When asked, the usual response from Orthodox and Conservative Rabbis, Rabbinical students, and laymen has been that morality is what God tells you to do. But if morality changes or can change than it is relative. If at one moment killing non-combatants is wrong and the next it is not, then morality is as a point of fact not constant.
A contemporary example is today’s debate about marriage. The standard bearers of Judaism, especially in Orthodox and right leaning Conservative circles, argue that the traditional definition of marriage is that of between a woman and man. Yet Halacha (Jewish Law) posits that a man can have more than one wife and may even have a concubine (pelegesh). Abraham, Jacob, and Solomon all had more than one wife yet today polygyny would be looked upon as immoral. In the 11th century a ban was placed on the practice (for Ashkenazim) and since then normative Judaism has looked at the practice as backward, defining marriage as between one man and one woman. Clearly the moral outlook on marriage and on the place of women has evolved.
That Judaism is morally relative is undeniable.
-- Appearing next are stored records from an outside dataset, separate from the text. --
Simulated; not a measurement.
{"material": "amorphous Ge₃₂Se₄₄S₂₄", "nominal_atomic_percent": {"Ge": 32.0, "S": 24.0, "Se": 44.0}, "how_its_cells_were_made": "A learned potential (a NEP) cooled 6 melts of about 100 atoms (starting temperature 1200 K) at 0.7 K/ps, under 0.3 GPa, and another, PET-MAD, annealed them. VASP, in r²SCAN+rVV10 without spin, then relaxed each glass's atoms and volume at 0 K. The melts were cooled under a load, which was chosen to bring six trial glasses near their measured densities. So fast a quench leaves more disorder than a real glass has, and the composition may really crystallise or unmix.", "cell": "Number 6 of 6. One cell's values scatter about the glass's.", "atoms_in_the_cell": {"Ge": 32, "S": 24, "Se": 44}, "structure": {"method": "A learned potential's quench, last relaxed in r²SCAN+rVV10 by our DFT code.", "cubic_cell_side_angstrom": 14.303, "positions_angstrom": {"Ge": [[3.25, 9.7, 13.29], [6.32, 2.5, 3.29], [11.99, 10.83, 10.68], [9.37, 6.28, 12.78], [0.85, 7.67, 0.92], [6.55, 14.08, 7.31], [3.2, 6.86, 9.18], [8.4, 10.95, 2.6], [12.55, 4.5, 5.44], [7.3, 13.53, 3.93], [1.15, 9.79, 10.33], [12.25, 6.24, 13.88], [12.31, 1.19, 0.48], [5.93, 7.56, 7.01], [6.57, 5.32, 4.43], [13.36, 10.31, 7.37], [0.49, 1.95, 6.51], [6.55, 6.55, 10.45], [1.92, 10.91, 2.17], [8.98, 0.37, 12.42], [9.65, 11.37, 13.57], [5.87, 1.46, 0.01], [12.18, 7.45, 5.42], [0.14, 1.74, 9.92], [0.66, 1.05, 12.71], [7.0, 9.15, 12.91], [12.46, 1.61, 3.52], [4.01, 2.22, 12.08], [2.86, 3.37, 8.73], [8.48, 8.2, 4.96], [10.01, 14.16, 9.79], [0.1, 12.5, 4.74]], "S": [[10.42, 9.97, 12.01], [7.95, 5.13, 11.51], [11.78, 5.9, 7.02], [10.21, 10.62, 1.3], [0.99, 3.8, 9.8], [2.15, 2.69, 13.17], [7.5, 9.11, 6.76], [3.28, 5.25, 7.62], [8.24, 13.27, 10.81], [8.39, 7.84, 14.06], [0.42, 4.01, 5.73], [8.6, 5.96, 5.14], [7.4, 11.31, 13.37], [4.59, 2.66, 9.94], [11.55, 14.28, 2.43], [13.84, 10.21, 11.81], [5.12, 8.73, 14.06], [7.68, 12.25, 7.9], [5.55, 13.81, 5.31], [13.28, 1.34, 8.04], [0.07, 14.26, 0.17], [13.15, 1.96, 11.7], [2.52, 11.51, 0.1], [3.27, 12.05, 3.54]], "Se": [[6.71, 4.59, 2.19], [9.06, 12.08, 4.6], [11.65, 9.44, 8.76], [12.56, 5.98, 3.61], [4.75, 1.18, 2.11], [10.63, 9.18, 5.01], [5.69, 3.34, 5.42], [8.08, 1.6, 7.32], [1.13, 5.36, 1.19], [12.56, 12.23, 6.17], [5.0, 7.0, 4.9], [0.95, 7.49, 9.64], [0.36, 0.66, 4.44], [14.01, 11.69, 2.56], [8.34, 1.32, 3.47], [2.17, 8.6, 2.64], [1.72, 7.94, 13.05], [13.21, 3.11, 1.98], [14.16, 8.69, 5.84], [7.28, 8.9, 3.05], [11.44, 6.72, 11.69], [4.29, 6.28, 11.21], [9.91, 1.95, 10.93], [7.16, 8.83, 10.58], [1.58, 0.03, 10.73], [12.15, 13.08, 9.96], [4.82, 0.07, 12.7], [8.18, 1.01, 0.24], [4.89, 13.8, 8.99], [5.46, 3.58, 13.36], [11.23, 2.56, 5.32], [10.79, 13.43, 13.41], [2.68, 1.55, 7.22], [6.95, 5.8, 8.25], [10.29, 5.08, 0.33], [9.87, 0.11, 7.44], [6.64, 12.41, 1.96], [4.13, 8.69, 8.01], [2.23, 11.7, 5.47], [14.23, 4.96, 13.52], [0.89, 11.29, 8.5], [3.32, 10.52, 11.06], [12.82, 8.17, 0.9], [5.63, 11.55, 8.62]]}}, "density": {"method": "The volume that VASP's r²SCAN+rVV10 gave after the learned potential's quench.", "known_error": "It was about 4% under the measured density in 32 chalcogenide glasses and films.", "g_per_cm3": 3.73}, "thermal_conductivity": {"method": "Calculated by the harmonic theory of Allen and Feldman, in r²SCAN+rVV10 without spin, by our plane-wave PAW DFT code. That relaxed the cell's atoms again at its volume, to 0.003 eV/Å, and found its force constants by perturbation theory, at 300 eV and Γ. They were interpolated to 4×4×4 wavevectors, with the long-ranged forces of the Born charges. A mode's diffusivity sums its couplings to the others by the heat flux, and we gave that sum's delta function a Gaussian's standard deviation of 0.5 meV, which is four spacings of the lower half of the modes. The modes have Bose–Einstein statistics, and the structure is frozen at every temperature. Anharmonicity, the long free paths of sound waves, any electrons' heat and a film's interfaces are left out.", "known_error": "It usually reads low, and it failed its check on changes. For about 35 chalcogenide glasses and films at room temperature, it gave a median of about 0.75 of the measured value, and 0.6 to 1.15 for eight in ten. Most bulk selenides read about 0.7, as did Ge₂Sb₂Te₅, the best-measured film, while one laboratory's films and two Te-rich glasses mostly read high. It followed the changes among bulk Ge–Ga–Se glasses, but among like tellurides it did worse than assuming none. Other temperatures are unchecked, and many such glasses soften or crystallise below 600 K.", "at_300_k_w_per_m_k": 0.177, "along_x_y_and_z_at_300_k_w_per_m_k": [0.167, 0.164, 0.199], "by_temperature_w_per_m_k": {"100 K": 0.152, "150 K": 0.165, "200 K": 0.171, "250 K": 0.175, "300 K": 0.177, "400 K": 0.179, "500 K": 0.18, "600 K": 0.18}}, "dielectric_response": {"method": "Perturbation theory in r²SCAN+rVV10 by our DFT code, on one shifted k-point, with the ions' part from the harmonic modes at Γ. One soft mode can dominate that part in a cell.", "known_error": "These weren't checked against measurements, and defect levels in a quenched cell's gap can inflate them. In 99 chalcogenide cells the electronic constant was a median 6% above that of a method in VASP, and the static one 9%.", "electronic_dielectric_constant": 5.67, "static_dielectric_constant": 7.8, "mean_born_charges_e": {"Ge": 2.52, "S": -1.43, "Se": -1.05}}, "run_times": ["r²SCAN+rVV10 relaxation, perturbation theory with a field and Allen–Feldman sums in our DFT code (100 atoms): 851 s on 16 vCPUs (AMD EPYC)."]}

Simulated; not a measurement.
{"formula": "CeFe3B2", "space_group": "Cmmm", "property": "orbital make-up of the electronic states", "method": {"name": "r²SCAN, with Löwdin's projections of the states", "program": "our DFT code", "known_error": "In our tests on 61 crystals, our DFT code and VASP agreed within 0.05 eV on a centre and 1 point on a share nine times in ten, but another choice of orbitals often changes a share by 10 to 60% of itself, and typically moves a centre by 0.1 eV, or by 0.3 for an early metal's d and 0.7 for a metal's p."}, "notes": ["Our DFT code projects the states on free atoms' orbitals, made orthogonal by Löwdin's method, and our own script averages over energy, so counts and shares are approximate.", "A shell's centre is the mean energy of the middle 80% of its filled states, over all its element's atoms, and its marks are the means around their 10% and 90% points. Its count includes its share of the bonds, so a formally empty shell has one too.", "Energies are from the Fermi level, and states are counted down to −12 eV, or −17 for Ce 5d and B 2p. A shell may have gaps between its marks, so its centre is a mean and needn't be a level. Weight in a distant band can pull a mark far out, and the centre too.", "Densities of states are of both spins, and are converged to about 5%, except beside narrow peaks and in dips. Those at the Fermi level are averaged over about 0.1 eV, so beside a steep edge they take in its tail.", "The rest of the states lies in shells that aren't named, such as most elements' outer s, or in no orbital, as between the atoms. Most metals' empty p shells aren't projected on, so their neighbours' counts and shares take in part of that weight.", "The d shell of Ce is wide enough to take in part of the neighbours' states, so its weight in the filled states and at the Fermi level can be too high.", "These states are calculated without spin–orbit coupling, which would split Ce 4f.", "The remaining notes are on the crystal's structure and ground state.", "r²SCAN leaves the 4f electron of trivalent Ce at the Fermi level, which can make an insulator a metal. A partly filled 4f shell has several states in r²SCAN, and a calculation can end in one that is up to 0.1 eV per atom above the lowest. r²SCAN puts the magnetic metals Cr, Fe and Co too low in energy beside many of their compounds, so one that has been made can seem unstable, most of all where that element is among its competing phases.", "r²SCAN can give a metal moments that are too large, or that the real one lacks, and can choose the wrong order."], "structure": {"cell": {"a": 4.984, "b": 9.406, "c": 2.954}, "sites": [["Ce", "2a", 0, 0, 0], ["Fe", "2c", 0.5, 0, 0.5], ["Fe", "4f", 0.25, 0.25, 0.5], ["B", "4i", 0, 0.3413, 0]], "relaxed_in": "r²SCAN", "starting_structure": "a calculated one, made by putting other elements into a structure from the Materials Project or the Crystallography Open Database and relaxing it with the learned potential PET-OMat"}, "values": {"filled_shells": {"Ce 5d": {"electrons_per_atom": 2.7, "centre_eV": -2.88, "lower_mark_eV": -7.2, "upper_mark_eV": -0.7}, "Ce 4f": {"electrons_per_atom": 1.1, "centre_eV": -0.99, "lower_mark_eV": -3.1, "upper_mark_eV": -0.1}, "Fe 3d": {"electrons_per_atom": 6.7, "centre_eV": -2.44, "lower_mark_eV": -4.7, "upper_mark_eV": -0.6}, "B 2p": {"electrons_per_atom": 2.6, "centre_eV": -3.56, "lower_mark_eV": -6.0, "upper_mark_eV": -1.3}}, "states_at_the_fermi_level_per_eV_per_atom": 0.6, "mean_states_per_eV_per_atom_in_ranges_from_the_fermi_level": {"−1.5 to 0 eV": 0.94, "−0.3 to 0 eV": 0.61, "0 to 0.3 eV": 0.71, "0 to 1.5 eV": 1.88}, "shares_at_the_fermi_level_percent": {"Fe 3d": 50, "Ce 4f": 29, "Ce 5d": 10, "B 2p": 7, "the rest": 5}, "states_at_the_fermi_level_per_eV_per_atom_of_its_element": {"Ce 5d": 0.34, "Ce 4f": 1.03, "Fe 3d": 0.59, "B 2p": 0.12}}, "ground_state": {"method": "r²SCAN", "program": "our DFT code", "energy_above_hull_meV_per_atom": 100, "magnetic_order": "ferrimagnetic"}, "notes_on_the_results": {"notes": ["Within 1.5 eV of the Fermi level the density of states, per eV and atom and averaged over about 0.1 eV, is highest (3.31) at +1.10 eV. It stays above half of that from +0.58 to +1.43 eV. Within 1.5 eV of the Fermi level it is lowest (0.58) at −0.10 eV.", "The remaining notes are on the crystal's structure and ground state.", "The crystal's relaxation began in space group P6/mmm with 6 atoms in the primitive cell, and didn't keep that symmetry."]}, "run_times": {"this_property": ["Our DFT code, r²SCAN single point with density of states (6 atoms, 768 k-points, 4,950-point k-mesh for the density of states, spin-polarised): 41 s on 16 vCPUs (Intel Xeon)."]}}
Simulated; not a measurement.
{"formula": "MgRh2Ir", "space_group": "Cmmm", "property": "optical response and colour of a metal", "method": {"name": "r²SCAN", "program": "dft", "known_error": "In our tests on 21 metals, its reflectance near 633 nm missed the measured one by 4 percentage points in the median, but by 19 to 28 in copper, TiN and AuAl₂, and in an earlier test by 38 in VN."}, "notes": ["The spectrum is that of independent particles, without local fields or spin–orbit coupling. The free electrons' damping isn't calculated, but taken as 0.1 eV. The transitions between bands are smeared by 0.1 eV, and their lifetimes, which would smooth peaks and dips, are left out.", "A reflectance is a flat surface's at normal incidence, and the colour is that of its mirror reflection in daylight. They and ε are means over polarisations. The film is free-standing and has that mean ε, and the sunlight is AM1.5G. The sphere is far smaller than the wavelength, and a value for a range is a mean over photon energy.", "The lowest plasmon is taken as the first energy at which ε₁ rises through zero with an ε₂ under 2, or under 5 if that zero is sharp. The strongest peak of energy loss can lie far higher. Over 8 eV ε₁ often grazes zero, so the plasmon can be many eV wide, and another zero could have counted. Its energy hasn't been tested against measurement."], "caution": "The crystal's structure or ground state is in some doubt; see the notes after the results.", "structure": {"cell": {"a": 5.472, "b": 7.574, "c": 2.743}, "sites": [["Mg", "2a", 0, 0, 0], ["Rh", "4f", 0.25, 0.25, 0.5], ["Ir", "2b", 0.5, 0, 0]], "relaxed_in": "r²SCAN", "starting_structure": "a calculated one from the Alexandria database"}, "values": {"unscreened_plasma_energy_of_free_electrons_eV": 6.78, "least_unscreened_plasma_energy_over_polarisations_eV": 5.91, "polarisation_of_plasmon_and_onset": "along c", "lowest_plasmon_eV": 12.94, "interband_onset_eV": null, "reflectance_percent": {"450 nm": 67, "550 nm": 75, "633 nm": 76, "650 nm": 76}, "permittivity_at_633_nm": {"ε1": -22, "ε2": 23}, "interband_ε2": {"0.5 eV": 96, "0.75 eV": 91, "1 eV": 61, "1.25 eV": 42, "1.5 eV": 37, "2 eV": 22, "3 eV": 11, "5 eV": 6.0}, "plasmonic_quality_−ε1/ε2_at_633_nm": 0.95, "colour_CIELAB": {"L*": 89, "a*": -2, "b*": 6, "C*": 6}, "sunlight_absorbed_by_an_opaque_piece_percent": 24, "daylight_through_a_10_nm_film_percent": 19, "width_of_hyperbolic_range_eV": 0.0, "absorption_of_a_small_sphere_in_water_um2_per_um3": {"400 to 700 nm": 13, "700 to 1350 nm": 2.4}, "mean_interband_ε2_from_800_to_2500_nm": 64}, "ground_state": {"method": "r²SCAN", "program": "dft", "energy_above_hull_meV_per_atom": 17, "magnetic_order": "none"}, "notes_on_the_results": {"notes": ["The free electrons' plasma energy is 6.78 eV (5.9 along a, 6.1 along b and 8.1 along c). The plasmon is given for light polarised along c, where the crystal conducts best. That polarisation's ε₁ first rises through zero at 7.22 eV, but with an ε₂ of 3.5 that is too damped to count as a plasmon. With such a loss a zero counts only if its width is under a fifth of its energy, and this one's width is 2.93 eV. The lowest zero that is sharp, or has little loss, is the plasmon at 12.94 eV.", "For light polarised along c, the ε₂ of the transitions between bands is already over 1 at 0.3 eV, the lowest energy that is looked at, so no onset is given. A clear window, in which it stays under 1 just above the plasmon, is looked for only where the plasmon lies under 5 eV.", "At 633 nm, depending on the polarisation, it reflects 75% along a, 73% along b and 80% along c, a contrast of 7 points.", "The absorption of a small sphere of it in water has no strong, clear peak between 0.5 and 5 eV, but rises to 89 μm² per μm³ by 5 eV. The sphere's plasmon needs ε₁ near −3.5 and a small ε₂.", "From 7.23 eV to 7.55 eV, ε₁ is negative for one polarisation and positive for another. But to count as hyperbolic it has to be larger in size than ε₂ in both, and no such range is 0.05 eV wide. Within that stretch it comes nearest at 7.40 eV, where ε is −0.85 + 3.8i along a, −0.15 + 4.1i along b and 0.52 + 3.8i along c.", "The remaining notes are on the crystal's structure and ground state.", "Learned potentials relaxed some other structures of this formula and put them higher, and DFT didn't calculate them, so one may still be lower."]}, "run_times": {"this_property": ["r²SCAN single point with independent-particle optics (4 atoms, 1,024 k-points, 66 bands, k·p interpolation between the k-points): 58 s on 4 vCPUs (AMD EPYC)."]}}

Yet, in direct contradiction of the Tanach and the historical record the vast majority of theological authorities assert that the current Jewish moral norms are Torah MiSinai (the truth from Mount Sinai). There is only one logical reason they continue to propagate this myth – power. Whether in America or Israel, religious coercion is something only tolerated on the margins. Admittedly, it is much more of a problem in Israel but this is mitigated to a degree by the self-segregating nature of Israeli communities. Yet when religious and theological leaders address the public they are given credence because they claim to be speaking in the name of a constant and consistent Judaism. Whether their values differ on the role of women, minorities, goyim, gays, education, or science from that of a generally secular public is irrelevant. They receive monetary support and are listened to because they knowingly appeal to peoples glossed over version of the past. They promise a return to a false utopian version of a Jewish yesteryear in which everyone was personally fulfilled. If the Judaism(s) of the past was a changing and dynamic force both in form and in moral evolution than no one need heed them to find the correct way.
Normative Orthodox and right leaning Conservatives Rabbis would have us believe that acknowledging the moral fluidity in the Tanach and Judaism means abandoning our tradition. But we need not throw out the baby with the bath water. Emancipating our community from the morally untenable and ahistorical position of the theological authorities will lead to a liberated and empowered Jewish history and Judaism. The choice is clear. We can burry our collective heads in the sand and leave our Tanach and tradition as a disenfranchising predetermined instruction manual for life or we can recognize that Judaism’s morals have evolved, are thus relative, and celebrate a multifaceted complex compendium of our history, beliefs, and evolving intellectual and spiritual life.